Carolyn Byrne, the Associate Dean and Director of the School of Nursing, is among those pushing for reassessment.

“We are the only country in the world, excluding the United States, that uses an American exam. [There was] no discussion about this, it was just announced that it was going to happen.”

Those who wrote the exam for the first time struggled with the American adjustments to the test, including the use of the generic names of drugs dominant in the U.S. and the use of the U.S. imperial system instead of the Canadian metric system.

Due to this gap between U.S. and Canadian convention, there was a drop from an average pass rate of 90 percent to 72 percent across Canada. This fall is indicative of a similar decline in the number of people who achieved a passing grade, with a drop from 94 percent to 85 percent for McMaster students.

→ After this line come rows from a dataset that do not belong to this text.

With PBEsol+D3(BJ), we obtain for SnSSe (space group Pccm, orthorhombic) an energy relative to the Ima2 order with 71% unlike pairs of 1.525 meV/atom.
With BEEF-vdW, we obtain for CdHgBeTe3 (space group I4mm, tetragonal) (under 1 GPa) a volume of 26 Å³ per atom.
With BEEF-vdW, we obtain for CuAgSbO3 (space group Pc, monoclinic) (cell parameters taken from CuAgBiO3) (remark: doubtful) a hole mass (harmonic mean over directions) of 1.946 m_e.
Calculations on Bi2Sb2O3 (space group R-3m, rhombohedral) with r2SCAN+D3(BJ) yield a formation energy of -0.7 eV per atom.
With rev-vdW-DF2, we obtain for Hf2TiS5Se (space group P3m1) a formation energy of -1.6 eV per atom.
Calculations on EuRh2 (space group Fd-3m, cubic) with BEEF-vdW yield a density of states within about 0.2 eV of the Fermi level of 2.661 states/eV per atom, a spin polarisation near the Fermi level of 75.08 % and a largest spin moment on one atom of 6.511 μB.
Calculations on Ti3C2Si MAX phase (strained +0.75% in shear between [11-20] and [0001]) with CHGNet 0.3.0 (machine-learned potential) yield an energy relative to the unstrained cell of 0.154 meV/atom and a shear stress of 0.572 GPa.
With HISS, we obtain for Pd5Ag2Te (space group I4mm, tetragonal) (-2.4% uniaxial deformation along [001]) a density of states within about 0.2 eV of the Fermi level of 0.222 states/eV per atom, an energy relative to the unstrained cell of 2.914 meV/atom and a uniaxial stress, positive in tension of -2.468 GPa.
Calculations on LaY2ScP4 (space group Imma, orthorhombic) (-0.75% isotropic strain within the (001) plane) with r²SCAN yield an energy relative to the unstrained cell of 1.474 meV/atom and a mean in-plane stress, positive in tension of -1.324 GPa.
Calculations on CoCuO4 (space group Cmmm, orthorhombic) (cell parameters taken from IrCuO4) with GGA-PBEsol (remark: doubtful) yield a bulk modulus of 62 GPa.
Calculations on BaCo2Ge2 (space group I4/mmm, tetragonal) with PBEsol+DMFT yield a largest lasting moment of a d shell in the paramagnet of 0.104 μB, a largest instantaneous moment of a d shell of 1.398 μB and a mass enhancement of the quasiparticles of 1.264.
With r²SCAN, we obtain for In3Al2N4Sb (space group R3m, rhombohedral) a density of 5.758 g/cm³, a mean distance to the nearest neighbour of 2.115 Å, a lattice constant a of 3.531 Å, a lattice constant c of 46.15 Å and a mean distance from the N site to its 4 nearest neighbours of 2.137 Å.
With PET-OMat-S (machine-learned potential), we obtain for Fe4Co2PtNi3 (space group Amm2, orthorhombic) (under 6 GPa) a volume of 11 Å³ per atom.
With GGA-PBEsol, we obtain for HfGe7N8O4 (space group Imm2, orthorhombic) a lowest optical phonon at the zone centre (negative if imaginary) of -644.2 cm⁻¹.
With r2SCAN+rVV10, we obtain for Co2FeNi6 (space group C2/m) a calculated band gap of 0.0 eV.
With GGA-PBEsol, we obtain for ordered Sn1.5Si1.5Pb2 (space group Imm2, orthorhombic) a density of states within about 0.2 eV of the Fermi level of 0.216 states/eV per atom.
With GGA-PBEsol, we obtain for Gd2MoO6 (space group I-42m, tetragonal) a volume of 15 Å³ per atom.
With mBEEF, we obtain for Zn4Pd2GaAl (space group P-6m2) (remark: doubtful: it includes the strain energy of another functional's geometry) a formation energy of -0.4 eV per atom.
With r²SCAN, we obtain for CO2 (space group R-3c, rhombohedral) (under 1 GPa) an electron effective mass of 0.70 electron masses.
With GGA-PBEsol, we obtain for MnAl2Ge (space group Cmcm, orthorhombic) (-1.5% isotropic strain within the (010) plane) a volume of 14 Å³ per atom.
With HSE06, we obtain for BaPb2Te3 (space group P-3m1, trigonal) (+1% isotropic strain within the (0001) plane) a calculated band gap of 1.8 eV.
With r²SCAN, we obtain for Co2PdPtNi5 (space group P1, triclinic) a density of states within about 0.4 eV of the Fermi level of 0.968 states/eV per atom, a spin polarisation near the Fermi level of -72.61 % and a largest spin moment on one atom of 2.113 μB.
With HISS, we obtain for HfZr3Co4Pt4In4 (space group P-43m) (spins up-up-down-down) (remark: doubtful) an energy relative to the parallel start of 5.457 meV per Co atom.
With GFN1-xTB (tight binding), we obtain for Ga3BAs4 (space group Cm, monoclinic) a shear modulus (Hill average) of 35.57 GPa, a Young's modulus (Hill average) of 91.34 GPa, a Poisson's ratio (Hill average) of 0.284, a Vickers hardness (empirical estimate) of 5.371 GPa, a longitudinal speed of sound in a polycrystal of 4.793 km/s and a transverse speed of sound in a polycrystal of 2.632 km/s.
With GGA-PBEsol, we obtain for Tl2SnCl6 (space group Fm-3m, cubic) ((001) biaxial strain, ε∥ = +1.5%, ε⊥ = 0) (remark: doubtful) a hole mass (harmonic mean over directions) of 1.506 m_e.
Calculations on Zr3Co3Zn2Hg (space group Amm2) (-3% biaxial strain in the (001) plane) with r²SCAN yield a density of states within about 0.4 eV of the Fermi level of 0.674 states/eV per atom, a spin polarisation near the Fermi level of -11.32 % and a largest spin moment on one atom of 1.536 μB.
With r²SCAN, we obtain for BaAg2ZnSn (space group Imm2, orthorhombic) a density of states within about 0.2 eV of the Fermi level of 0.329 states/eV per atom.
With HSE06, we obtain for LuTaO4 (space group I4_1/a, tetragonal) a calculated smallest direct gap of 6.141 eV.
With GGA-PBEsol, we obtain for ScSnBr5 (space group Immm, orthorhombic) a volume of 35 Å³ per atom.
Calculations on HfZrTaS6 (space group R3, rhombohedral) with r2SCAN+D3(BJ) yield a volume of 21 Å³ per atom.
With r2SCAN+D3(BJ), we obtain for GaSH (space group P1, triclinic) a formation energy of -0.5 eV per atom.
Calculations on FeNi2Te4 (space group C2/m, monoclinic) (+1% isotropic strain within the (100) plane) with MVS yield a density of states within about 0.2 eV of the Fermi level of 0.779 states/eV per atom, a spin polarisation near the Fermi level of -29.74 % and a largest spin moment on one atom of 2.511 μB.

“It’s very upsetting, you know? These are bright students,” said Byrne.

When asked about if there is a capacity for change with the CCRNR, Byrne said she does not know.

“But we are certainly fighting back. We did have a conversation with [the CCRNR] but to me at this point they’re not prepared to change anything.”

The Bachelor of Science in Nursing degree will not change their curriculum to suit the exam, but there has been an overwhelming response to support the students.

“In [Ontario] students only have three chances to write an exam. In the States sometimes they can write forever. We are trying to make changes. We would like a Canadian exam [but] I don’t know if we will get that. If we use NCLEX for the rest of this year, we would like to give students four chances to write rather than the three, with the fourth one being free. Say none of this changes, we are putting in special workshops to help the students learn how to write that exam,” said Byrne.